→ **Exercise directions**:
Check the three statements here against the article on the collateralization debate, answering yes or no for whether each agrees with it and quoting the deciding words exactly: (a) Maurice Greenberg's demand in April was limited to alien companies. (b) According to Andrew Silver, AIG is receiving the collateral it asks for. (c) Sources said that all ceding companies have enough market leverage to require collateral.

== Source document ==

Collateralization Debate Heats Up

International Editor

The increasing importance of reinsurance recoverables is heating up the controversy over whether U.S. reinsurers should be compelled to provide 100 percent collateralization for their exposures to ceding companies, according to Standard & Poors and industry observers.

Indeed, Maurice Greenberg, chairman and CEO of American International Group, raised the temperature a few degrees when in April he demanded collateral of his insurers, both alien and domestic companies.

Market sources say that U.S. reinsurers are rejecting the AIG demand as unreasonable and walking away from business. “If that means they lose the AIG business, so be it, they lose the AIG business,” said one source.

However, Andrew Silver, an AIG representative, said, “AIG is asking for collateral and getting it.”

The issue driving AIG, say some market observers, is that AIG expects long-term reinsurance coverage from companies that are not as highly rated as is AIG itself.

But what if all U.S. ceding companies make collateral a requirement? What if regulators make collateral and a license a requirement for U.S. reinsurers?

Of course, not every ceding company has the market leverage to require collateral, said sources.

Given that reinsurance recoverability is a growing concern, S&P, in a recent report called “Collateralization: Curse or Cure,” questioned how best to safeguard insurers: “Is it by an arbitrary collateralization rule that applies only to overseas reinsurers? Is it by allowing the market to seek its own security by favoring reinsurers with higher ratings? Or is it by applying the same arbitrary rule to all reinsurers, irrespective of either location or creditworthiness, so that U.S. players are held to the same standard?”

S&P noted that each approach has its supporters.

S&P said if the AIG requirement was implemented across the market, financial markets could not “absorb such widespread demand for security.”

It would be “absolutely crazy” to codify the AIG approach in a regulation, or require a U.S. reinsurer with a license to also post collateral,” said Brad Kading, senior vice president and director of state relations for the Reinsurance Association of America in Washington.

In the United States, “you either have a license or you provide collateralits a licensed or a collateral approach,” said Mr. Kading.

If U.S. reinsurers are required by regulators to maintain a license and post collateral, everybody would move offshore completely, he said. “There would be absolutely no reason for any U.S. reinsurer to have a U.S. license; it would be the end of the U.S. reinsurance marketabsolutely the end.”

===
== Data segment ==

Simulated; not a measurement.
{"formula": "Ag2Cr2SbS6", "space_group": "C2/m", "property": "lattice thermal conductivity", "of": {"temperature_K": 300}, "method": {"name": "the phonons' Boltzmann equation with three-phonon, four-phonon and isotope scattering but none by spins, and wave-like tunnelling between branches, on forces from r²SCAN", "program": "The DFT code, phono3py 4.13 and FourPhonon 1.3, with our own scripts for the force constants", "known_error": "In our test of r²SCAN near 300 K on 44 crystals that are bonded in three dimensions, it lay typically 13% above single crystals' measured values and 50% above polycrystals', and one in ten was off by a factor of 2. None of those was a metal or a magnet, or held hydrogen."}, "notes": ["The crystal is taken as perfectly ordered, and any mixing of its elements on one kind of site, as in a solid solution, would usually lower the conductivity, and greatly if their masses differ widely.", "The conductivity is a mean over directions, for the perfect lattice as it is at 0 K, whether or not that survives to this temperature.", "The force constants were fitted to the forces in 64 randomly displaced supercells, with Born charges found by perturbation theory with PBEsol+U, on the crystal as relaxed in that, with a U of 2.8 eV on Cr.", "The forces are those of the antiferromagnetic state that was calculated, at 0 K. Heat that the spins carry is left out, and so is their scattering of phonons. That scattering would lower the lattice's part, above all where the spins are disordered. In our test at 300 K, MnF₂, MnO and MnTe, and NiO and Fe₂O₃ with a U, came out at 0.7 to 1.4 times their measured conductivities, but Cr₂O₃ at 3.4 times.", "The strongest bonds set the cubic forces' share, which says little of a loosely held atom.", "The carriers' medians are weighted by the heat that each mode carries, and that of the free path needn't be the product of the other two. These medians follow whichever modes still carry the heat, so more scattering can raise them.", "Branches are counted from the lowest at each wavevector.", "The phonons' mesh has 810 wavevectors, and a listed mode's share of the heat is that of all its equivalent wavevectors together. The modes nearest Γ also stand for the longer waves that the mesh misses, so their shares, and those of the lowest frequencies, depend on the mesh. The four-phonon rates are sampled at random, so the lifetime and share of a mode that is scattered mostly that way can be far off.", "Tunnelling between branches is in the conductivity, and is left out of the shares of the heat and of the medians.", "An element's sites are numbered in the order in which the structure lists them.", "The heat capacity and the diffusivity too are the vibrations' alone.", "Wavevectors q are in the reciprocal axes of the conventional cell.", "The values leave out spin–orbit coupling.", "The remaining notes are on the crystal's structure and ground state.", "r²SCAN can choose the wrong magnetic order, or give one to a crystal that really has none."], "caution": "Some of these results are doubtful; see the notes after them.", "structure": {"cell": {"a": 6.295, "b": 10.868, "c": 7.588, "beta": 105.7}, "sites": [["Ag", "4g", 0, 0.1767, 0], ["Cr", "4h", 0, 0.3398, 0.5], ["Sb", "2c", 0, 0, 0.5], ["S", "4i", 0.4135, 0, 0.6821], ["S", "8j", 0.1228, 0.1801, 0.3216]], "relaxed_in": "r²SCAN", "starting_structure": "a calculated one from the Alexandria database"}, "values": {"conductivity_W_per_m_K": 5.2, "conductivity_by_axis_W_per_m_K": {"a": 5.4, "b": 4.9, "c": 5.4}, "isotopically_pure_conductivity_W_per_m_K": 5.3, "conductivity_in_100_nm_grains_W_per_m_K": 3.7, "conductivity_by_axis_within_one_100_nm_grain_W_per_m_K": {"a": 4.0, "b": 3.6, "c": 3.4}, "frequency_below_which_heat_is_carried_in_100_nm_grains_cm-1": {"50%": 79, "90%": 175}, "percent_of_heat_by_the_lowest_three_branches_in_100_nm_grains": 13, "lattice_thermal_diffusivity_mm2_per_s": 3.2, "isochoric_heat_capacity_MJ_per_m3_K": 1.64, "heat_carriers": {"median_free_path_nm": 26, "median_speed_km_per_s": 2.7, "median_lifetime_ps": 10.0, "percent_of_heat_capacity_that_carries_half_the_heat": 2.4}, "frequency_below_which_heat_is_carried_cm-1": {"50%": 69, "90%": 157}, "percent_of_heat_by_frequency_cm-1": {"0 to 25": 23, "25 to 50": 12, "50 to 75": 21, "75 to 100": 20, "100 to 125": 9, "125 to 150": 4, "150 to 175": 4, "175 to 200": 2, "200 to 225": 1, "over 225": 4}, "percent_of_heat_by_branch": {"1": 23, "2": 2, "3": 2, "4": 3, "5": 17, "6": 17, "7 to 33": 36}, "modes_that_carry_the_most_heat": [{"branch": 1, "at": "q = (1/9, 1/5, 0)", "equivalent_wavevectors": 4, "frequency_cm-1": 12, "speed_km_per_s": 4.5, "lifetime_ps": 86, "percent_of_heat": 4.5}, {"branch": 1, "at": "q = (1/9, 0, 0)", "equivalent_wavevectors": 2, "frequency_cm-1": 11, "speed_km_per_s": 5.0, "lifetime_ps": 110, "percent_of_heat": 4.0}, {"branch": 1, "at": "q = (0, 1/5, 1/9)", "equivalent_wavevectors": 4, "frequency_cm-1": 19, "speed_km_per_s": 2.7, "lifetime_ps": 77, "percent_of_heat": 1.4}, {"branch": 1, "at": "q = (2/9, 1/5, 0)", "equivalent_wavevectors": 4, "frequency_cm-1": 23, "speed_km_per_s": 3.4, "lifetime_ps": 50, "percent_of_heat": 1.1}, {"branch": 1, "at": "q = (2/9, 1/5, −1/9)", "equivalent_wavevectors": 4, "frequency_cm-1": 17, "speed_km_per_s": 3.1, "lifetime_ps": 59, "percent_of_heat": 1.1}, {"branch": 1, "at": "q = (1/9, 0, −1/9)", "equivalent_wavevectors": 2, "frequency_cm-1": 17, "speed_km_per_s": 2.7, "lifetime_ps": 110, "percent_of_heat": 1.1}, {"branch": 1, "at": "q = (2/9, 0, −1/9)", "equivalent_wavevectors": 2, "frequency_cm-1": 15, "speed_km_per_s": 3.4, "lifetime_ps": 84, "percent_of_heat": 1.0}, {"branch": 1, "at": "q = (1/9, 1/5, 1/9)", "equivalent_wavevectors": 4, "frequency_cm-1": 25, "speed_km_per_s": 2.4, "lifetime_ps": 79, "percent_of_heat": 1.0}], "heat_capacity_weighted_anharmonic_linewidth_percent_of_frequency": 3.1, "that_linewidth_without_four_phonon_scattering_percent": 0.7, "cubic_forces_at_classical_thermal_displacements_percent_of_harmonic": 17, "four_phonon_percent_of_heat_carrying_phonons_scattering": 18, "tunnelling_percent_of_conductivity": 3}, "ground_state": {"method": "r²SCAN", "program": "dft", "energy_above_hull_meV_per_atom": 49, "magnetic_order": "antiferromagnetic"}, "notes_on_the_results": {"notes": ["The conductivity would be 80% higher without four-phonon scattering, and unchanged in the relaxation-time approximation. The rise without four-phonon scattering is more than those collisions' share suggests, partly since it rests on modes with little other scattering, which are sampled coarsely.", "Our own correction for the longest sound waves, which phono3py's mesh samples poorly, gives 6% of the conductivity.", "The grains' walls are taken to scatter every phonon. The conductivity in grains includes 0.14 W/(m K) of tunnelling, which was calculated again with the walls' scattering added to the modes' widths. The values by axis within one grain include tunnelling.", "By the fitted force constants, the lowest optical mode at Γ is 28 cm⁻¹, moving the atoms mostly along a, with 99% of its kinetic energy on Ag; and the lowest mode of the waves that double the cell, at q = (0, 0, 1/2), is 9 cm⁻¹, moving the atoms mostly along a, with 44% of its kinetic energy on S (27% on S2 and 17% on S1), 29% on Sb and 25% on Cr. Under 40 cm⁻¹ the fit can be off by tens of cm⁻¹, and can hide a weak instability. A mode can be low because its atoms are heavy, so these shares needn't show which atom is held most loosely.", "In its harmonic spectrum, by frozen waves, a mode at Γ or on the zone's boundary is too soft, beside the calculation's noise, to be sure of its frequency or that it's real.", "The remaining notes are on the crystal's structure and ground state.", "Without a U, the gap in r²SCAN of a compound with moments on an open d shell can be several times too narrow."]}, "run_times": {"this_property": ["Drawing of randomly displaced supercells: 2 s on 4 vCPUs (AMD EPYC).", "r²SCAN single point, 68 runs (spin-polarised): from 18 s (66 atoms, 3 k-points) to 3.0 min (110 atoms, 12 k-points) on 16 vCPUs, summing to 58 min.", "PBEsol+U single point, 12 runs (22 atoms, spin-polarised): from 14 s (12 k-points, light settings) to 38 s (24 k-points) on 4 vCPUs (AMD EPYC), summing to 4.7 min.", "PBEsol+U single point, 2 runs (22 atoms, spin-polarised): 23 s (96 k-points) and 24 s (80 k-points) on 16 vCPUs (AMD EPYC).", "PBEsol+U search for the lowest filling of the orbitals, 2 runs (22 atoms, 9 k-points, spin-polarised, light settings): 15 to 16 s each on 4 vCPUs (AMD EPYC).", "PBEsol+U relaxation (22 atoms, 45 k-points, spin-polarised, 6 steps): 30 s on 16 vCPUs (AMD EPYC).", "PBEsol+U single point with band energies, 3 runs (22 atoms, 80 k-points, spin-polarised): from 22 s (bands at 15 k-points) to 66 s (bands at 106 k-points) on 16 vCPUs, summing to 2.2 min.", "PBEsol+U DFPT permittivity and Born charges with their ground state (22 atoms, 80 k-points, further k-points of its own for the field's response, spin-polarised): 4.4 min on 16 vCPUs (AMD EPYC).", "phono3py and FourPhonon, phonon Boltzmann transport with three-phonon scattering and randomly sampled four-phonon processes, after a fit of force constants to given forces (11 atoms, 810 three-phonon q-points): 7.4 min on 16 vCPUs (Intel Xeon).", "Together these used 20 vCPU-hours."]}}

===

→ **Exercise response**:
(a) No: "both alien and domestic companies".
(b) Yes: "AIG is asking for collateral and getting it."
(c) No: "not every ceding company has the market leverage to require collateral".